You don't have to know much about the Bible to know that one of St. Paul's key words (at least in his tour de force letter to the Romans and its prequel, Galations) is "justification," along with its cognates. And that his prime example of a "just man" is Father Abraham, who appears in today's first reading (acting, indeed, not just "justly," but very generously). As I read the passages for today's Liturgy of the Word last night, it struck me that this particular configuration of texts for Tuesday of the 12th Week in Ordinary Time might best be read backwards: starting with the Gospel, then to the Psalm and finally the first reading, because while the Gospel shows us the path of justice, with Jesus' teaching from the Sermon on the Mount, and the psalm sums it up with a description of a righteous person, the first reading shows us what that justice looks like, through Abraham's example.
There's been a whole lot of talk in churchly circles over the past decades about "doing justice." Generally, that means "social justice," not the "justice before God" that St. Paul was specifically writing about. The funny thing is, for St. Paul, neither kind of "justice" could come about through observance of a law or code; justice is the flowering of holiness. The "fruits of the Spirit" in things like "charity, joy, peace, patience" and so on are the external overflowing of grace. But much of the justice talk these days focuses on what seems suspiciously like another Law. Instead of "charity, joy, peace and patience," you see a rather grim determination that social "justice be done, though the heavens fall," and not a little snide criticism of those who give priority to things like faith and piety. St. Paul would probably say that this is putting things backwards.
Don't get me wrong! Social justice is a very good thing. Jesus made it clear that the Last Judgment would not be on doctrine and prayer, but on how we treat "the least of my brothers." St. James (as strict a "Law man" as you could ever find) said as much, too (James 1:27). But how do you become the sort of person who treats the least one with goodness and self-forgetting generosity?

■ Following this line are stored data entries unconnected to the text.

DFT results

crystal & space group & system & theory & result \\
\hline
PtZn$_{4}$ & Cm & - & DFT-r2SCAN & ρ 10.41 g/cc; formation energy ΔE$_{cp}$ relative to the most competing phases 15 meV/atom; cohesion energy 2.65 eV/atom; DOS at the Fermi level 0.20 per eV per atom \\
(001)-oriented PtSbAs surface & Pca2$_{1}$ & - & DFT-r2SCAN & surface energy per unit area 1.00 J/m² \\
MgTi$_{2}$NbN$_{4}$ & Cmmm & - & DFT-r2SCAN & calculated band gap 0.00 eV \\
SrLu$_{2}$H$_{4}$O$_{2}$ & I4/mmm & - & G0W0 from r2SCAN & onset energy of fast electron-initiated impact ionization (G0W0) 8.4 eV; calculated G₀W₀ bandgap E$_{g}$ entering the impact ionisation rates 2.07 eV; G0W0 onset of fast hole-initiated impact ionisation 17.0 eV; G0W0 electron lifetime at 15 eV above the CBM 0.81 fs \\
TlBiTe$_{2}$ & P6$_{3}$/mmc & - & r2SCAN+rVV10 & cell volume per atom 34.9 Å³ per atom \\
HfGe & Cmcm & - & r2SCAN, from the Fermi surface & mean free-carrier plasma frequency ω$_{pl}$ 3.77 eV \\
CaZn7O8 & P3m1 & - & DFT-r2SCAN & formation energy per atom -1.79 eV/atom \\
Na$_{4}$SnP$_{6}$O$_{18}$ & P1 & - & r2SCAN+rVV10 & magnetization M 0.00 μ_B/atom \\
ScGe2SbTe6 & R3 & - & r2SCAN+rVV10 & ρ 5.59 g/cc; formation energy ΔE$_{cp}$ relative to the most competing phases -14 meV/atom; cohesion energy 3.46 eV/atom \\
ZnInOF$_{3}$ & Amm2 & - & r2SCAN+rVV10, averaged at 300 K & mean hole effective mass m$_{h}$* 6.04 m_0 \\
(100)-oriented Cu$_{2}$CdGeTe$_{2}$S$_{2}$ surface & C2 & - & DFT-r2SCAN & ionization energy 4.89 eV \\
AlRhO$_{3}$ & P6$_{3}$/mmc & - & DFT-r2SCAN & fully quasi-harmonic mean linear thermal expansivity at T = 300 K computed with r2SCAN 4.7 ppm/K; fraction of the positive contribution to thermal expansion canceled by modes with negative Grüneisen parameters at 300 K (r2SCAN) 0.00 %; κ$_{lat}$/α$_{linear}$ (r2SCAN, 300 K) 21.59 MW/m \\
InMoS2 & R3m & - & DFT-r2SCAN & formation energy per atom -0.68 eV/atom \\
MnOsAl3 & I4mm & - & DFT-r2SCAN & magnetization M 0.00 μ_B/atom \\
(100)-oriented PbBi$_{4}$Nb$_{2}$O$_{11}$Te surface & Pmc2$_{1}$ & - & DFT-r2SCAN & surface energy per unit area 0.40 J/m² \\
AgCl$_{2}$ & I4$_{1}$/amd & - & rev-vdW-DF2 & formation energy per atom -0.46 eV/atom \\
PtGe2 & Cmce & - & optB86b-vdW & magnetization M 0.00 μ_B/atom \\
Ge2TeI2 & R-3m & - & r2SCAN+rVV10 & K$_{0}$ 25 GPa \\
LiPd$_{3}$H$_{4}$ & Pbam & - & linear response in PBEsol & electron-phonon coupling constant λ 0.87 \\
Heusler LiPd$_{2}$Ga & - & - & DFT-r2SCAN & ρ 8.90 g/cc; formation energy ΔE$_{cp}$ relative to the most competing phases -56 meV/atom; cohesion energy 3.85 eV/atom; DOS at the Fermi level 0.44 per eV per atom \\
ZnGe3Si4As2 & I-4m2 & - & DFT-r2SCAN & calculated band gap 0.35 eV \\
PdZn3 & I4/mmm & - & DFT-r2SCAN & formation energy per atom -0.38 eV/atom \\
B$_{4}$As$_{3}$P & I-42m & - & DFT-r2SCAN & rigidity modulus 145 GPa; modulus of elasticity 328 GPa \\
TbAlB$_{4}$ & P6/mmm & - & phonons alone in r2SCAN, at 300 K & mean free path of conduction electrons at 300 K with the r2SCAN meta-GGA 8.3 nm \\
Na$_{4}$NiO$_{3}$ & Cc & temperature: 300 & Boltzmann equation in r2SCAN+U & mean phonon Γ/ω at 300 K (r2SCAN+U BTE) 4.70 %; coherence fraction κ$_{C}$/κ$_{L}$ at 300 K (r2SCAN+U, BTE) 38.00 % \\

If the Church's mission is first of all sanctification--conformity in mind and heart with the mind and heart of Christ through faith and worship (self-giving in thanks and praise, in union with Christ's self-giving), then, "though the heavens fall," justice will be done by these holy people. Holiness comes first, and justice, even the basic social kind of justice, will come about. You only have to look at the saints for the evidence.